### Task
List every different measurement or name containing a digit in the diary-style text about drive copying, a staff week and a postponed surfing trip, giving each one once.

### Provided text
====================
Copying a 3TB drive to another 3TB drive, wondering without solution why what fits on one drive is 4GB too much for the other supposedly identical drive. At the same time, filling another drive with video data from the LTO-4 tape machine which whizzes at such a high pitch we have to close the door on it. If one wants to be warm at this time of year, just go to the back room where it’s a balmy 26 degrees. While all that copying was copying, working on edited summaries of talks.

The centre team are back from their breaks and having a staff week and clean-up ahead of the reopening in a week’s time. More facilities staff cutting the overgrown laurel and feeding it to a chipping machine. Amazingly powerful! Crunching substantial branches in seconds, spitting out the chips we’re going to use to pave the paths over to the school. Meanwhile the air conditioning company were here replacing the compressor they replaced two weeks ago, it being too powerful for our needs in the archive vault. CC said there was so much going on, people working everywhere, including up in on of the flat. I said all we need now is the washing machine to be delivered. At that exact moment, along the path that curves through the trees came the washing machine delivery!

We decided not to go surfing. Too windy and the place at Croyde with the sauna and hot tub was booked up. So it’s postponed until March. CS came round at lunchtime and we had a snooze together before I went back to work and she for a walk with a friend. It was so sweet seeing them walk off, arms around shoulders. Women are like that, men not so much, except in India.
====================
### Record extracts

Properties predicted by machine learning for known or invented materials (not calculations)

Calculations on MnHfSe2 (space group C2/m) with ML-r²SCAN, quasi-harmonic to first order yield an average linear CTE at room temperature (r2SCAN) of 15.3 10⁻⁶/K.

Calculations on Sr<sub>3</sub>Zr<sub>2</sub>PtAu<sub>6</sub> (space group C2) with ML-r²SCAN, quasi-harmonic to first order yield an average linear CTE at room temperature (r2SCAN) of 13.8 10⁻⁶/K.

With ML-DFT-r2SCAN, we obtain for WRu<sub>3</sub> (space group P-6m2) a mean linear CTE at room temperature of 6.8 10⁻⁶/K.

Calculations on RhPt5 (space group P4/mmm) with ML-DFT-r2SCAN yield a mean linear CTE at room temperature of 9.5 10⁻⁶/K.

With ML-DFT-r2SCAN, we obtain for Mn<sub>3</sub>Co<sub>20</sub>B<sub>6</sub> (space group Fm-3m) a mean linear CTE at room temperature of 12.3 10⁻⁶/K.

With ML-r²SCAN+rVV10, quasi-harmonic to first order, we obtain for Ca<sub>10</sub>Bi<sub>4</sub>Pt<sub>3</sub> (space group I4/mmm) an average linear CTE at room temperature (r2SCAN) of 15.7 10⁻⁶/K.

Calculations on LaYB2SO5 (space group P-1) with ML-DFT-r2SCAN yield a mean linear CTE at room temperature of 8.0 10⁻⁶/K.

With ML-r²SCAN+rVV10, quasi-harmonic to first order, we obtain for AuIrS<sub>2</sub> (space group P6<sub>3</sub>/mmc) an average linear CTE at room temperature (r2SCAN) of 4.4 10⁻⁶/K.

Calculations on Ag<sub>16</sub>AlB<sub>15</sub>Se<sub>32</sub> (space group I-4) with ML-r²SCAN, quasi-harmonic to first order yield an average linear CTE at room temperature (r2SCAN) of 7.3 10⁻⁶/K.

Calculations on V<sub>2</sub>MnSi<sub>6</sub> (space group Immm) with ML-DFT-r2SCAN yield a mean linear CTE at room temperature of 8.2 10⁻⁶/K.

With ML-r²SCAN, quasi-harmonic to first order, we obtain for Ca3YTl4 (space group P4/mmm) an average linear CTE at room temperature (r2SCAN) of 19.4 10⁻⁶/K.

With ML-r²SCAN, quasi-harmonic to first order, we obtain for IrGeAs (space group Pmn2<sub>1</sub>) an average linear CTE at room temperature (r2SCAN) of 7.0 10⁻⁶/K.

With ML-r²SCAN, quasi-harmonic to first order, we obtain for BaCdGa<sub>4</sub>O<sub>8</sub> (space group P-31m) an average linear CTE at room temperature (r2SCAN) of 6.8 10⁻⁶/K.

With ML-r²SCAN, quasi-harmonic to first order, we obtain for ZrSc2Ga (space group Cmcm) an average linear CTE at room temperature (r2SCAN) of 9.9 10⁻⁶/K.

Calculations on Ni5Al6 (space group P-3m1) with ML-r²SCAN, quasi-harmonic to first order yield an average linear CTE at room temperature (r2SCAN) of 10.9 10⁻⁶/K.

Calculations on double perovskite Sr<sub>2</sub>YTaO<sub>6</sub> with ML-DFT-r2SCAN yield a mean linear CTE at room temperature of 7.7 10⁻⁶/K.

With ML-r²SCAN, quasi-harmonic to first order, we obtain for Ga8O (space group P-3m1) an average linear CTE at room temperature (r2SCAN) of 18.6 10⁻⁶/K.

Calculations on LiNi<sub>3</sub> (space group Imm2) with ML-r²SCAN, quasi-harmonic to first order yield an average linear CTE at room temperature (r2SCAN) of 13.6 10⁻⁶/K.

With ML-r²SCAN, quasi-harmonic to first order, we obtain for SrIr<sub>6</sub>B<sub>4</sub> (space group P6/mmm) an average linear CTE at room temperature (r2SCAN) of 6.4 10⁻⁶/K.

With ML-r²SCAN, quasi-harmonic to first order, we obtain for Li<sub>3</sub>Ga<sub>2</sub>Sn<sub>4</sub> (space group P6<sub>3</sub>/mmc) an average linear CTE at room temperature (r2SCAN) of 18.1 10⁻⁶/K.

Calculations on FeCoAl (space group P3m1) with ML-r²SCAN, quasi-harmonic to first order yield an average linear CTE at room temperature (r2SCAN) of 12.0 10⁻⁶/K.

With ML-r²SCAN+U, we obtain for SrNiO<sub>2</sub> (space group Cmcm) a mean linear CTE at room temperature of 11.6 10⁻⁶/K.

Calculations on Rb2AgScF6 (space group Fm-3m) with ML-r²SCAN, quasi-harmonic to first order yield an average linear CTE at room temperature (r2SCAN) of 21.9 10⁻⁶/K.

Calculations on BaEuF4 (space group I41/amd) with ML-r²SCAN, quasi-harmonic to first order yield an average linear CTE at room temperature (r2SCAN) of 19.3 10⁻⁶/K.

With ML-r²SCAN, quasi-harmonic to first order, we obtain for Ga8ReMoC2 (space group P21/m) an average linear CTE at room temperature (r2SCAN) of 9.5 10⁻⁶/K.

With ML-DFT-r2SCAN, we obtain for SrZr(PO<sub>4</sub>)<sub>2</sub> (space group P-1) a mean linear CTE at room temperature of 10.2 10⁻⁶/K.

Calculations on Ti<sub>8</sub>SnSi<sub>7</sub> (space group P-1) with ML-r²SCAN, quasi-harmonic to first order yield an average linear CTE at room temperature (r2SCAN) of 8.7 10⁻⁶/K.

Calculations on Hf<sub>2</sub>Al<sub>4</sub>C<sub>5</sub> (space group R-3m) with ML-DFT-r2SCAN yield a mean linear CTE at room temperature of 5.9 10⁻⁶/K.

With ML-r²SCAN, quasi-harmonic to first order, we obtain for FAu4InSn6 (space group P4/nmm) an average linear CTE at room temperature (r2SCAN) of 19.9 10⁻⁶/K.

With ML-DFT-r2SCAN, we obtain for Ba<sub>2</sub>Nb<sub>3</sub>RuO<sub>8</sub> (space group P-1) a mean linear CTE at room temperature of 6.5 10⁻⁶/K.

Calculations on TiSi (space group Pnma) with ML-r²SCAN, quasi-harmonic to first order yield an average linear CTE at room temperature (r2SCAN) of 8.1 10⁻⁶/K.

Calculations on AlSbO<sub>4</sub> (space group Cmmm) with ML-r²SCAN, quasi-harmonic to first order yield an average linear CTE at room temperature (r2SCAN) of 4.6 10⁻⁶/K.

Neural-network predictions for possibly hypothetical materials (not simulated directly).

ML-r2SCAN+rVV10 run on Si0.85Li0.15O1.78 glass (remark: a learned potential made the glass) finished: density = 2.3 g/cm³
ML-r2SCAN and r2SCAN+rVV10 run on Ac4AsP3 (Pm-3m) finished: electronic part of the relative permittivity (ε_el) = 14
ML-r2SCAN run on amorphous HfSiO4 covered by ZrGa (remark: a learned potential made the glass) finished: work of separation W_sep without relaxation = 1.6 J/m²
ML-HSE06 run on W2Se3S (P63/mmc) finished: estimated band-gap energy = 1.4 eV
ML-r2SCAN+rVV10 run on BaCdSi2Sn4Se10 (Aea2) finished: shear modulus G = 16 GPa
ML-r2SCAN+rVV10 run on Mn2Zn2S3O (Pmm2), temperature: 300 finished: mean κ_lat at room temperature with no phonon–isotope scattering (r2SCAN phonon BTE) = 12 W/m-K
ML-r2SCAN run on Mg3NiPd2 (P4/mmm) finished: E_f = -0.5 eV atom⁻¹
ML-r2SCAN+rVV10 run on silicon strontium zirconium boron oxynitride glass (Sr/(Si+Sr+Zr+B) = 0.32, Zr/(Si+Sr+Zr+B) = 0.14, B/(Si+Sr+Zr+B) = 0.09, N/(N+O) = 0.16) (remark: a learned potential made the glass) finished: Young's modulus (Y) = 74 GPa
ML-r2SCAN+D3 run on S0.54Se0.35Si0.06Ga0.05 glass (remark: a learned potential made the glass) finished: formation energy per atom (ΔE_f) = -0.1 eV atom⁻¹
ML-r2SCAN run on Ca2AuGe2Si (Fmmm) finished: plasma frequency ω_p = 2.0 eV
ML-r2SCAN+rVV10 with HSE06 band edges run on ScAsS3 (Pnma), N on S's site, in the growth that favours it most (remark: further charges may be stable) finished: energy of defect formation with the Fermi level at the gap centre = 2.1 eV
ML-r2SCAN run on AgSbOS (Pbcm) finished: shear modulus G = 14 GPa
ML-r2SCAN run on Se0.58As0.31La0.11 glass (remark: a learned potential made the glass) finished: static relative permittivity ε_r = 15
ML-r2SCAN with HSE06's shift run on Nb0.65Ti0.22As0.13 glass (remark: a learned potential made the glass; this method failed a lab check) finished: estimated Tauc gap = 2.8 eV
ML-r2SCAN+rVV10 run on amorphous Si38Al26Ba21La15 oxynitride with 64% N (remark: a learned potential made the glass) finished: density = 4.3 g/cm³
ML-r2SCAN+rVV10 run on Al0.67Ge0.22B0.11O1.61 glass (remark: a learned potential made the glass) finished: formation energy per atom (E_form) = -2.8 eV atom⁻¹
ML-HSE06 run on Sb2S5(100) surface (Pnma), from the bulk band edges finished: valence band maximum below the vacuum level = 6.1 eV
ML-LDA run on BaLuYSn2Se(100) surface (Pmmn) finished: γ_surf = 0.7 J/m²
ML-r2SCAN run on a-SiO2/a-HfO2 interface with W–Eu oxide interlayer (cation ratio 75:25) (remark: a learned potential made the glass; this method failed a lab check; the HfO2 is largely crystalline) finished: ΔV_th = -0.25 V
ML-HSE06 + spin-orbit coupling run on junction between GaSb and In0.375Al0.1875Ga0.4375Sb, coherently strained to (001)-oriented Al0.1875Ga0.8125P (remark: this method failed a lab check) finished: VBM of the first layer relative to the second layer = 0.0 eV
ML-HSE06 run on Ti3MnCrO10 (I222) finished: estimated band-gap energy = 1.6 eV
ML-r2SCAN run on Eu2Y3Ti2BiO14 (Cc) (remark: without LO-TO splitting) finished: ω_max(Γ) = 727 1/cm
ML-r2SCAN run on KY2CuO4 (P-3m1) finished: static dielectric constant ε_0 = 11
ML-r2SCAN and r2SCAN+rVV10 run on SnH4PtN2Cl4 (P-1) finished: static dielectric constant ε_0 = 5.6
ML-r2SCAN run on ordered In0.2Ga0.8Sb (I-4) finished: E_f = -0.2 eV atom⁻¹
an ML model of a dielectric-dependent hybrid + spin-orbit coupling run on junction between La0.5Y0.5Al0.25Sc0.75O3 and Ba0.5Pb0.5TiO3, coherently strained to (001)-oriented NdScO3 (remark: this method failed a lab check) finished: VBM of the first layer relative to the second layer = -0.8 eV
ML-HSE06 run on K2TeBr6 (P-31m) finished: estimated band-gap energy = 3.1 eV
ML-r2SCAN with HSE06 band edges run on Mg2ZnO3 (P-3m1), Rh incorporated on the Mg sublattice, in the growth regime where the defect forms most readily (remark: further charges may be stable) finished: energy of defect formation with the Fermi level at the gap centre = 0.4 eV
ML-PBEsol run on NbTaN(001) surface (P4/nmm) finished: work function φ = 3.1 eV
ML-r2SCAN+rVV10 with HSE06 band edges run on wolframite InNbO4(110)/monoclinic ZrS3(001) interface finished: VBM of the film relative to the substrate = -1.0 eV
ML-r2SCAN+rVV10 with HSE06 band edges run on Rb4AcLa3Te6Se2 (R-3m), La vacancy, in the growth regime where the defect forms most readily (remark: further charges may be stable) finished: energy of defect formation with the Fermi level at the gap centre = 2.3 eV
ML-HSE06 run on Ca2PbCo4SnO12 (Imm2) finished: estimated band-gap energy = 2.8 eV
====================
### The answer
- 3TB
- 4GB
- LTO-4
- 26 degrees